Spectroscopy Since 1975

NMR on the move in Australia

12 August 2015 | News
by Ian Michael

Dr Philip Sharpe is a teaching-focused academic in the School of Chemistry & Molecular Biosciences at the University of Queensland, Australia. His active research interests are in the field of chemistry education research, particularly student learning within the laboratory environment. As the academic in charge of the first year chemistry laboratory, Dr Sharpe is making analytical techniques available to young undergraduates whereas previous students may have had to rely on theory lessons and to use data generated at remote laboratories rather than by the students themselves in the same lab where they may have synthesised their product.
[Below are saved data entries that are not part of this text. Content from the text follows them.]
Output of a DFT surrogate for materials that may not exist

## CsAuPuSe3 (Cmcm, no. 63)
ML-DFT-r2SCAN results
mh* (∥ c): 1.1 m_e

## Ba2Al7BSe14 (P-1, no. 2)
ML-r2SCAN+rVV10 results
mh* (∥ c): 1.9 m_e

## RbTlI2 (R-3m, no. 166)
ML-r2SCAN+rVV10 results
mh* (∥ c): 2.2 m_e

## Ge6H15BrS3CsO3 (P31c, no. 159)
ML-r2SCAN+rVV10 results
mh* (∥ c): 8 m_e

## VOBr3 (Pnma, no. 62)
ML-r2SCAN+rVV10 results
mh* (∥ c): 4 m_e

## La3Al5Ga3CuSe14 (P-1)
ML-r2SCAN+rVV10 results
mh* (∥ c): 1.6 m_e

## Ba4SrS5 (R-3m, no. 166)
ML-r2SCAN+rVV10 results
mh* (∥ c): 1.2 m_e

## Mg14ZnCuO16 (Pmmm, no. 47)
ML-r2SCAN+U results
mh* (∥ c): 2.8 m_e

## Rb2WOF4 (Cmcm, no. 63)
ML-DFT-r2SCAN results
mh* (∥ c): 5 m_e

## Li2CaZnF6 (R3)
ML-DFT-r2SCAN results
mh* (∥ c): 11 m_e

## Sc3BSe6 (Cmc21, no. 36)
ML-DFT-r2SCAN results
mh* (∥ c): 0.7 m_e

## Li3MnBr5 (I4/mcm, no. 140)
ML-r2SCAN+U+rVV10 results
mh* (∥ c): 2.8 m_e

## Ca4Be3(SeO4)F12 (P-4m2)
ML-r2SCAN+rVV10 results
mh* (∥ c): 12 m_e

## K3OCl (Pnma, no. 62)
ML-r2SCAN+rVV10 results
mh* (∥ c): 7 m_e

## Cs3Ni2F7 (C2, no. 5)
ML-r2SCAN+U results
mh* (∥ c): 26 m_e

## Cu3NbTe2S2 (Cmm2, no. 35)
ML-DFT-r2SCAN results
mh* (∥ c): 0.7 m_e

## Cs2AuBi (P21/m, no. 11)
ML-DFT-r2SCAN results
mh* (∥ c): 1.7 m_e

## CsNa3I4 (Cmmm)
ML-r2SCAN+rVV10 results
mh* (∥ c): 1.8 m_e

## Ga2ZrF8 (P-3m1)
ML-DFT-r2SCAN results
mh* (∥ c): 1.7 m_e

## BrOCl3 (P42/mnm)
ML-r2SCAN+rVV10 results
mh* (∥ c): 3 m_e

## CaRePt3N6F (P-1)
ML-DFT-r2SCAN results
mh* (∥ c): 1.0 m_e

## Zn2CuTeO6 (I4/mmm, no. 139)
ML-DFT-r2SCAN results
mh* (∥ c): 5 m_e

## BaUHfO6 (P-31c, no. 163)
ML-r2SCAN+rVV10 results
mh* (∥ c): 4 m_e

## LaNpO4 (P4/mmm, no. 123)
ML-DFT-r2SCAN results
mh* (∥ c): 5 m_e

Dr Sharpe has come up with a novel idea. He has his Spinsolve on a trolley which enables him to go from the second floor first year labs up to the fourth floor Advanced Teaching Laboratory and the fifth floor laboratory for second and third year students. This is possible because of the Spinsolve’s size, the fact that it does not need cryogens and requires just a single power socket. The students really feel they can now embrace NMR as a usable technique rather than another mystical tale from the chemistry text books.

Commenting about Spinsolve, Dr Sharpe sees many advantages in both teaching and research. “Students used to miss the link from theory to practical use. Now my groups can have a hands-on experience and understand the value of NMR to the synthetic chemist. My second semester first-year students are taken through the basics of using Spinsolve. They make a product (paracetamol); run it on the NMR; acquire and process the data. Some of our more high achieving undergraduate students go a stage further with a six-week research project where they are introduced to spectroscopy—IR, NMR and GC-MS. Each student is allowed to choose their own project. For example, it could to study different reactions of benzaldehyde. They will analyse the products they synthesise to look at variations in substitution products. They are taught to use multiple techniques to confirm what they have made and the Spinsolve NMR machine is key to achieving this.”